*Your assignment*. From the data below, retype exactly the lines starting with the one that contains "[PBE+D3(BJ)] cristobalite-like boron" and ending with the one that contains "[PBE0] Mg₃Al₂O₆ in", both included.

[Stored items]
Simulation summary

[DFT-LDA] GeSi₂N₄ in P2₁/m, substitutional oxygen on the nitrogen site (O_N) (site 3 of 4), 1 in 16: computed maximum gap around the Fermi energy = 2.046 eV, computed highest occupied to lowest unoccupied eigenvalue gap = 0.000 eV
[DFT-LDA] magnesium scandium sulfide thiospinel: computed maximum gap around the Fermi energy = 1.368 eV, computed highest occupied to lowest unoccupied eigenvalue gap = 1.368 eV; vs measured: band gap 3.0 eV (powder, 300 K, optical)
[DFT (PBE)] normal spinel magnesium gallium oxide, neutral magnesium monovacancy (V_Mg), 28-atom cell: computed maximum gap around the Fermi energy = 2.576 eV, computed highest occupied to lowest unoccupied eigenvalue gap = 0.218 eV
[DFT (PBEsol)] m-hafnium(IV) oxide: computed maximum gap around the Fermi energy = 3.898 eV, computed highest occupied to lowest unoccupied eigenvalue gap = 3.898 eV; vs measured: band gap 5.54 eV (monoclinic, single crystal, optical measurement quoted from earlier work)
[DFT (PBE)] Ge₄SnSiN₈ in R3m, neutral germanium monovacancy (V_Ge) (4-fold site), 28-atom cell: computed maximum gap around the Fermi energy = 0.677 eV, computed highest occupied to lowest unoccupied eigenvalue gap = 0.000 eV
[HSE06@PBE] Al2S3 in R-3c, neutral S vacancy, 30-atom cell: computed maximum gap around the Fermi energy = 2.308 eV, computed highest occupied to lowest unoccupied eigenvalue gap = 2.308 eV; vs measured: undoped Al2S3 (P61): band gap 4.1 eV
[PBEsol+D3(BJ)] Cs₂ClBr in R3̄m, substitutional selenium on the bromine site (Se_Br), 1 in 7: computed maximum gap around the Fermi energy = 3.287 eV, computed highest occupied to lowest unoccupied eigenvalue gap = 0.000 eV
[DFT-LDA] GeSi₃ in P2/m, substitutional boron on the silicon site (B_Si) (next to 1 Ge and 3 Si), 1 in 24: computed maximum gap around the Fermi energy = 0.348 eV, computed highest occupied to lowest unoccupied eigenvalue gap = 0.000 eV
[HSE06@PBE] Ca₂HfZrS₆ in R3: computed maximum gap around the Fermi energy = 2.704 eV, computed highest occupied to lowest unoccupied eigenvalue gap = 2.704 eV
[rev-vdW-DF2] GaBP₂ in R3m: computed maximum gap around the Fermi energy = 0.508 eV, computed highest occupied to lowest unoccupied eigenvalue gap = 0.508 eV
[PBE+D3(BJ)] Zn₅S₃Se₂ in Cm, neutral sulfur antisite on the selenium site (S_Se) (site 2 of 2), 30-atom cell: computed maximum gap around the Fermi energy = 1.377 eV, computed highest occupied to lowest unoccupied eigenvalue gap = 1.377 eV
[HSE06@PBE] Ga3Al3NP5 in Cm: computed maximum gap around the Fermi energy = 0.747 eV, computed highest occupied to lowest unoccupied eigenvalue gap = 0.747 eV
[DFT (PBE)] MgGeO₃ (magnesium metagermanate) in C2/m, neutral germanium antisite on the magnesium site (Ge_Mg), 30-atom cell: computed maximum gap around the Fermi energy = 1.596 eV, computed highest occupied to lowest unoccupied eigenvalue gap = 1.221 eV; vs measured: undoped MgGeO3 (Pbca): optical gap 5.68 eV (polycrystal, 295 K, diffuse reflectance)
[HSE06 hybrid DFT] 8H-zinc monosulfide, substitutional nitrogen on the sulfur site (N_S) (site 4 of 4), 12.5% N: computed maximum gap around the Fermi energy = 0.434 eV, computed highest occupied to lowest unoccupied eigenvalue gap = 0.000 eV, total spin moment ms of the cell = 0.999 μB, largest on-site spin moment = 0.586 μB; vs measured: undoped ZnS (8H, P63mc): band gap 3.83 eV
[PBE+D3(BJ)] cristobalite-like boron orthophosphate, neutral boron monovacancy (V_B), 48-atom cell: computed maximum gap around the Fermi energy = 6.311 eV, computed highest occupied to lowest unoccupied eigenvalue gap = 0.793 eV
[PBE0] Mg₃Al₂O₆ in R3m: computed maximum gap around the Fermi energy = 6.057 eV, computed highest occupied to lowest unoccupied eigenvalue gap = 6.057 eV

==

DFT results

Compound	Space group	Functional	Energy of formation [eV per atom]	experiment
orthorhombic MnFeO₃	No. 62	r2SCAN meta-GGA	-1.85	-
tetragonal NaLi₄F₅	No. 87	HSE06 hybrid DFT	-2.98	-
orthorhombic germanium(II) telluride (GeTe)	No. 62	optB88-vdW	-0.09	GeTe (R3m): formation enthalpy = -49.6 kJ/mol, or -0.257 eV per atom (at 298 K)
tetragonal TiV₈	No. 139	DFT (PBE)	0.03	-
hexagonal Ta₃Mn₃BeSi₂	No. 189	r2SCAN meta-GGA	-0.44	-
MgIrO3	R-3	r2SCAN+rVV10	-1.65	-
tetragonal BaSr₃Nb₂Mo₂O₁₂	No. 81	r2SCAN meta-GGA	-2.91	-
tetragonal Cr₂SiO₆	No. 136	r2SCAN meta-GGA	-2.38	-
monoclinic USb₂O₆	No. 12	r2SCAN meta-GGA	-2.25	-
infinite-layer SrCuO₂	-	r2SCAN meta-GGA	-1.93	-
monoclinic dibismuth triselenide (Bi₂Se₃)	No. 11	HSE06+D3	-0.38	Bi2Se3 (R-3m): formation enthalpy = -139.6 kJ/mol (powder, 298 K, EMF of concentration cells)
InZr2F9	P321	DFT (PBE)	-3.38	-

*Solution for this task*.
[PBE+D3(BJ)] cristobalite-like boron orthophosphate, neutral boron monovacancy (V_B), 48-atom cell: computed maximum gap around the Fermi energy = 6.311 eV, computed highest occupied to lowest unoccupied eigenvalue gap = 0.793 eV
[PBE0] Mg₃Al₂O₆ in R3m: computed maximum gap around the Fermi energy = 6.057 eV, computed highest occupied to lowest unoccupied eigenvalue gap = 6.057 eV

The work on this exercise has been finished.